Chapter 16: Overclocking to Achieve Processor and Motherboard Compatibility


Chapter 16: Overclocking to Achieve Processor and Motherboard Compatibility

Overview

Motherboards cannot always work with newer processors, even if those processors correspond to the standards of those motherboards. In such cases, the recommendation is to update the BIOS code. It often is difficult to implement this advice because it requires a second processor manufactured with the earlier technology. Unfortunately, few end users have a second processor at their disposal. In most cases, however, this compatibility problem can be solved by unlocking the frequency multiplier.

(Materials provided with the permission of http://www.overclockers.ru, a Russian-language Web site.)

Physically, AMD's first Athlon XP processors based on the Thoroughbred core (0.13-micrometer technology) were no different than Athlon XP processors based on the Palomino core (0.18-micrometer technology). The technological process changed, and the core area, operating voltage, and heat generation decreased. Nevertheless, the first models were practically identical in the internal structure of the die, the number of transistors, the amount of cache memory, and the FSB frequency.

AMD Athlon XP 2200+ based on the Thoroughbred core is a good example. Nominal frequency of this model is 1,800 MHz, the bus frequency is 133 MHz, and the multiplier 13.5x. Operating voltage of the processor is 1.65 V.

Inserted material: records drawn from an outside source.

Task: estimate the PET-OMat-S (machine-learned potential) result for a neutral Zn-on-Cu antisite in Cu2ZnO4 in C2/c (28-atom cell, from the pure elements).
Answer: ΔEf -0.3 eV

Task: estimate the r2SCAN+SOC result for SrGaBi in No. 62.
Answer: DOS within ~0.4 eV of EF 0.201 states/eV per atom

Ru (P63/mmc), interstitial C at the coherent twin boundary on (10-11) by r2SCAN meta-GGA (remark: not checked against measurements) -> E_seg at the most favorable fault site, negative for attraction to the fault -0.414 eV
silicon carbide (F-43m, #216), interstitial hydrogen at an extrinsic stacking fault (ESF) on the (111) plane, q = +1 by HSE06 on r2SCAN geometries (remark: not checked against measurements) -> ΔE_seg (most stable site in or adjacent to the polar fault vs. the side where the guest is lower in energy, < 0 if bound) 0.040 eV
copper (Fm-3m, #225), Mn substituting for Cu at the (111) coherent twin boundary by r2SCAN meta-GGA (remark: not checked against measurements) -> segregation energy at the site closest to the fault plane (negative = bound) -0.001 eV, segregation energy at the lowest-energy site near the fault (negative = bound) -0.008 eV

Despite the similarities between the Thoroughbred and Palomino architectures, unexpected difficulties were encountered when testing AMD Athlon XP 2200+ (AIRGA 0224WPAW) processors. Testing revealed that processors based on the Thoroughbred core are not supported by all motherboards. When processors based on the Palomino core were used, problems were not encountered with those motherboards. Furthermore, those motherboards were recommended on the AMD Web site for Athlon XP processors.

For all such cases, AMD recommends that you update the BIOS code. However, in most cases, it is impossible to accomplish this task. Problematic motherboards don't even start with processors based on the Thoroughbred core, and most users have no second processor compatible with the motherboard.

From several available motherboards, the Asus A7V333 revision 1.01 was chosen. It showed stable operation even with BIOS version 1005. AMD recommends using BIOS starting from version 1007.